Information may want to be free, as an aphorism had it in the early days of digital media. But these days, increasingly, journalism wants to be paid for.
New York Media, the parent company of New York magazine, will become the latest publisher to institute a paywall when it starts charging for access to its websites.
Under its longtime editor, Adam Moss, New York was a pioneer breaking its various areas of coverage into separate websites known as verticals. Its related online offerings are composed of the flagship NYMag.com, The Cut (fashion), Grub Street (food), Intelligencer (politics), The Strategist (shopping) and Vulture (pop culture).
The move to a metered paywall has been in the works for a year, said Pamela Wasserstein, the daughter of the late New York magazine owner Bruce Wasserstein and the company’s chief executive since 2016.
“I think it’s the next evolution in what we do,” she added.
New York Media is now joining other publishing companies or individual publications that have recently added paywalls, including Bloomberg Media, The Atlantic and the Condé Nast magazines Vanity Fair, The New Yorker and Wired.

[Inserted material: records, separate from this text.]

DFT results

1. NaCu2Ag3Cl6 (space group #5): PET-OMat-S (machine-learned potential) (remark: doubtful: the cell and its end members may not have kept one structure) energy of mixing ΔE_mix (reference states: CuAgCl2 and NaAgCl2, both in space group P-4m2) -1.697 meV per atom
Calculated properties

La3In4Si (I4/mcm) by r²SCAN → volume-normalised absorption cross-section of a small spherical particle in water over 400–700 nm 19 μm²/μm³, volume-normalised absorption cross-section of a small spherical particle in water over 700–1350 nm 6.4 μm²/μm³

DFT results

K2TaNbO6 in R3m, at 4 GPa / HSE06@PBE / theoretical band gap: 3.9 eV; vs experimental value: KTa0.5Nb0.5O3 (alloy) at ambient pressure: band gap 3.6 eV
Ti2ZrPb3O9 in Cmm2 / HSE06 hybrid DFT / theoretical band gap: 3.5 eV
Pb2ZrTiO6 in R3m, +0.5% biaxial strain in the (0001) plane / DFT (PBEsol) / theoretical band gap: 2.6 eV
GeSi3O8 in Pmmm / PBE0@PBE / theoretical band gap: 6.7 eV
SiC in Pmma, at 4 GPa / r2SCAN meta-GGA / theoretical band gap: 0.0 eV; vs experimental value: SiC (3C) at ambient pressure: band gap 2.3 eV (indirect; same value listed for 0 K and room temperature)
Ni2ZrCoSi4 in Pm / r2SCAN meta-GGA / theoretical band gap: 0.0 eV
AgCo in P3m1, -1.5% biaxial strain in the (0001) plane, other dimensions held / DFT (PBEsol) / theoretical band gap: 0.0 eV
ordered Mg0.5Zn0.5F2 in Cmmm / HSE06@PBE / theoretical band gap: 7.3 eV
β-MoSi2 / HSE06 hybrid DFT / theoretical band gap: 0.5 eV
Na9Ga4 in Cmcm, +3% biaxial strain in the (001) plane, other dimensions held / DFT (PBEsol) / theoretical band gap: 0.0 eV
Hg2Sb2Te5 in P-3m1 / LDA (VWN) / theoretical band gap: 0.0 eV
NiLi2O2 in Immm / rev-vdW-DF2 / theoretical band gap: 0.6 eV
InGa3Se3S in P3m1, +1% biaxial strain in the (0001) plane / vdW-DF-cx / theoretical band gap: 0.4 eV
PbF2 in Fm-3m / HSE06@PBE / theoretical band gap: 5.7 eV; vs experimental value: band gap 5.0 eV (cubic)
trigonal Cs3Sb2Cl9 in P321 / PBE0@PBE / theoretical band gap: 3.5 eV; vs experimental value: optical gap 2.96 eV (powder, diffuse reflectance)
In2B3N5 in Fmm2, at 1.5 GPa / HSE06@PBE / theoretical band gap: 2.8 eV
NiCo3Si8 in I4/mmm / LDA (VWN) / theoretical band gap: 0.0 eV
ordered Sn0.5Si0.5O2 in Cmmm / HSE06 hybrid DFT / theoretical band gap: 3.6 eV
CuSr2Cl4I2 in I4/mmm, at 3 GPa / r2SCAN meta-GGA / theoretical band gap: 0.0 eV
ordered W2Ga0.5Al0.5C in P-6m2, +1% uniaxial strain along [0001] / SCAN / theoretical band gap: 0.0 eV
PdRb2Te2 in Immm, -1.5% biaxial strain in the (001) plane / HSE06@PBE / theoretical band gap: 0.9 eV
ordered Sc2Se1.5Te1.5 in C2 / WC / theoretical band gap: 0.6 eV
SnNi2Sc2Te in R3m / DFT (PBE) / theoretical band gap: 0.2 eV
HfWTe4 in P3m1, at 2 GPa / DFT-LDA / theoretical band gap: 0.0 eV
Sc3InN4 in Pm-3m / HSE06 hybrid DFT / theoretical band gap: 1.3 eV
Ba2ZrTiO6 in P4/mmm, at 8 GPa / HSEsol / theoretical band gap: 3.3 eV; vs experimental value: Ba2ZrTiO6 (alloy, Pm-3m) at ambient pressure: band gap 3.3 eV (diffuse reflectance)
TiHfCN in R3m, +1% uniaxial strain along [11-20] / DFT (PBE) / theoretical band gap: 0.0 eV
rutile VO2 in P42/mnm / SCAN / theoretical band gap: 0.0 eV; vs experimental value: VO2 (monoclinic M1, P21/c): band gap 0.7 eV (approximate, insulating phase below 68 C)
NiPtSi in F-43m, -1.5% biaxial strain in the (110) plane / DFT (PBEsol) / theoretical band gap: 0.0 eV; vs experimental value: unstrained NiPtSi (P-62m): band gap 0 eV (metallic, no gap)
AlCuCl2Br2 in Cm, +2% uniaxial strain along [010] / HSE06 hybrid DFT / theoretical band gap: 3.1 eV; vs experimental value: unstrained AlCuCl2Br2 (alloy, P-42c): optical gap 4.39 eV (diffuse reflectance onset)
LiPSe2 in C2/m / DFT (PBEsol) (remark: doubtful: the gap is so narrow that the bands may be crossed or inverted) / theoretical band gap: 0.1 eV
PbLi2GeS4 in I-4, -3% biaxial strain in the (001) plane / HSE06 hybrid DFT / theoretical band gap: 2.0 eV; vs experimental value: unstrained PbLi2GeS4 (I-42m): band gap 2.41 eV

Subscriptions for the New York Media sites will cost $5 a month or $50 annually. For $70 a year, the company will include a subscription to New York magazine, the onetime weekly that started publishing every other week in 2014.
The pay model, which will allow readers a number of stories free before shutting off access, will go into effect the last week of November, according to the company, which would not specify a date for the change.
NYMag.com will undergo a slight redesign at the same time. Mr. Moss said he planned to further incorporate the content from the various sites into the flagship site.
The paywall will not apply to The City, a soon-to-debut nonprofit site focused on coverage of New York City, which announced a partnership with the magazine in September.
With the magazine industry in financial trouble, the New York sites have maintained a loyal readership. According to Comscore, its family of sites had 29 million unique viewers in September, a 45 percent increase compared with last year. The print publication’s average circulation has held steady at over 400,000, with about 300,000 in home subscriptions and roughly 90,000 of that number denoting copies sent to doctors’ offices and other business locations.
In August, The Wall Street Journal reported that New York Media was exploring a sale. In an interview last week, Ms. Wasserstein said that interested parties had contacted her and she did not deny taking their inquiries seriously.
“Frankly, it’s nice that people find us interesting and are interested in what we do,” she said.